The Expandables: Deadly dull

The Expendables is brainless, campy and violent — but it is also a dreadful bore.

You would assume that a movie that aims to be the ultimate action flick can’t possibly be much worse than those spawned at the height of the action genre in the eighties. At worst, you could get brainless, campy, violent entertainment, and The Expendables is brainless, campy and violent — but it is also a dreadful bore. No one should know more about action movies than director Sylvester Stallone and his cast of carefully assembled action stars but The Expendables misses the opportunity to say something essential about the genre. Despite the deafening explosions and oodles of gore, it is a severely underwhelming experience, lacking the enthusiasm to even be a decent action feature. It is one of those unfortunate movies that, despite being consistently bad, is never so sublimely bad that it becomes good.

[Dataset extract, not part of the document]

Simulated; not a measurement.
{"molecule": "BMe3", "what": "The cross section and rate for the ionisation of trimethylborane by electrons, with its polarisability, in the gas", "formula": "C3H9B", "ligands": {"Me": "methyl"}, "about": "Each species is calculated as one molecule in vacuum, in its lowest form found. Molecules are chosen to fill series, and some have never been made.", "series": ["The ions of MMe3, in the gas", "The ions of BMe2X, in the gas", "The ions of BX3, in the gas", "The ions of BH₃₋ₙMeₙ, in the gas", "The ions of BMeₙ, in the gas", "The ions of BMe₃₋ₙEtₙ, in the gas", "The ions of BMe₃₋ₙ(iPr)ₙ, in the gas", "The ions of BMe₃₋ₙFₙ, in the gas", "The ions of BMe₃₋ₙClₙ, in the gas", "The ions of BMe₃₋ₙBrₙ, in the gas", "The ions of BMe₃₋ₙIₙ, in the gas", "The ions of BMe₃₋ₙ(NCO)ₙ, in the gas", "The ions of BMe₃₋ₙ(NH2)ₙ, in the gas", "The ions of BMe₃₋ₙ(NHMe)ₙ, in the gas", "The ions of BMe₃₋ₙ(NMe2)ₙ, in the gas", "The ions of BMe₃₋ₙ(OH)ₙ, in the gas", "The ions of BMe₃₋ₙ(OMe)ₙ, in the gas", "The ions of BMe₃₋ₙ(OEt)ₙ, in the gas", "The ions of BMe₃₋ₙ(OiPr)ₙ, in the gas", "The ions of BMe₃₋ₙ(SMe)ₙ, in the gas"], "method": {"structure": "The lowest form found of the neutral, a singlet, from starts that the learned potential OrbMol-v2 proposed. It was relaxed in ωB97X-D3(BJ), in PySCF.", "cross_section": "The binary-encounter-Bethe (BEB) model of Kim and Rudd (Phys. Rev. A 50, 3954), a formula with no fitted constant, on the binding and kinetic energies of Hartree–Fock orbitals from PySCF 2.15.1. Those are in def2-TZVP. The highest level is moved to ωB97M-V's vertical ionisation energy, and the others keep Hartree–Fock's, which are often too deep. The rates depend strongly on those levels, so they're rougher than the peak. It's the total over all the ions that a collision gives, but leaves out excitation followed by autoionisation.", "dipole_and_polarisability": "ωB97M-V without its VV10 term, in PySCF, with all electrons in x2c-TZVPPall and diffuse functions. The polarisability is the electronic part alone, from the dipole in small static fields."}, "checks_against_measurements": ["On 21 measured peak cross sections of main-group molecules (organics, etchants and a few radicals), BEB is off by a mean of 1.41 Å² (15.7%), which passes the limit of 20% that was set beforehand, as do its trends. It had no case like this one, so this counts as unchecked.", "The rates, and the cross sections away from the peak, aren't checked.", "On 16 measured polarisabilities (of hydrides, halides, three metallocenes and OsO4), ωB97M-V is off by a mean of 0.31 Å³ (3.6%), which passes the limit of 6% that was set beforehand, as do its trends. It had no case like this one, so this counts as unchecked."], "vertical_ionisation_energy_eV": {"ωB97M-V": 10.82, "PBE0-D3(BJ)": 10.58, "r²SCAN-D4": 10.39, "B2GP-PLYP-D3(BJ)": 10.84, "CCSD(T)": 11.01}, "Hartree–Fock_orbitals_[binding_eV,kinetic_eV,electrons]": [[11.9, 32.6, 4, "moved to the ionisation energy"], [13.9, 27.5, 2], [14.2, 25.7, 4], [15.3, 23.9, 6], [16.5, 31.4, 2], [24.9, 33.7, 4], [26.5, 32.0, 2], [206.3, 296.6, 2], [304.5, 435.8, 6]], "BEB_cross_section_Å²": {"12 eV": 0.256, "15 eV": 1.07, "20 eV": 3.72, "30 eV": 7.46, "50 eV": 10.5, "70 eV": 11.1, "100 eV": 10.7, "200 eV": 8.38, "500 eV": 4.85, "1000 eV": 2.92}, "its_peak": {"eV": 72, "Å²": 11.1}, "BEB_rate_coefficient_for_Maxwellian_electrons_m³_per_s": {"kT = 2 eV": {"value": 1.8e-16, "with_the_methods'_highest_and_lowest_ionisation_energies": [1.6e-16, 2.2e-16]}, "kT = 3 eV": {"value": 1.7e-15, "with_the_methods'_highest_and_lowest_ionisation_energies": [1.6e-15, 1.9e-15]}, "kT = 5 eV": {"value": 1.3e-14, "with_the_methods'_highest_and_lowest_ionisation_energies": [1.2e-14, 1.4e-14]}, "kT = 10 eV": {"value": 7.3e-14, "with_the_methods'_highest_and_lowest_ionisation_energies": [7.1e-14, 7.6e-14]}}, "in_ωB97M-V": {"dipole_moment_D": 0.0, "mean_polarisability_Å³": 8.11}, "atoms_in_ωB97X-D3(BJ)_Å": "B 0.000 0.000 0.000; C 1.086 -0.206 -1.124; H 1.799 0.639 -1.080; H 0.630 -0.140 -2.128; H 1.663 -1.141 -1.058; C -0.104 -1.027 1.192; H 0.863 -1.060 1.728; H -0.897 -0.820 1.927; H -0.245 -2.050 0.800; C -0.978 1.234 -0.067; H -1.018 1.764 0.900; H -2.004 0.851 -0.226; H -0.764 1.963 -0.864", "run_times": ["ωB97X-D3(BJ) relaxations of a neutral species, with its vibrations, and its single points in four functionals and with spin–orbit coupling, and its ions at that structure, its Hartree–Fock orbitals and its dipole in small fields, in PySCF (13 atoms): 240 s on 4 vCPUs (AMD EPYC)."]}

Stallone plays Barney Ross, the ringleader of a group of hired guns, The Expendables, which includes blades expert Lee Christmas (played by Jason Statham, upon whom falls the grave duty of providing the eye candy in this cast of aging veterans), martial artist Yin Yang (Jet Li), Gunnar Jensen (Dolph Lundgren), Hale Caesar (Terry Crews) and Toll Road (Randy Couture).

Given a contract to take down the dictatorship of General Graza in the fictional South American island of Vilena, Barney and Lee go on a reconnaissance mission. Barney is smitten by General Graza’s daughter Sandra, an idealistic revolutionary who puts her life at risk by refusing to leave the island with them. The mission goes awry and Barney and Lee barely escape with their lives. Back home, The Expendables agree that it is too risky to continue and call off the contract. Then, in a sentimental reversal entirely at odds with his chosen line of work and his personal machismo, Barney is deeply affected by a teary speech on tainted ideals delivered by Tool (Mickey Rourke), his tattoo artist, and decides to go back to Vilena, essentially to rescue Sandra.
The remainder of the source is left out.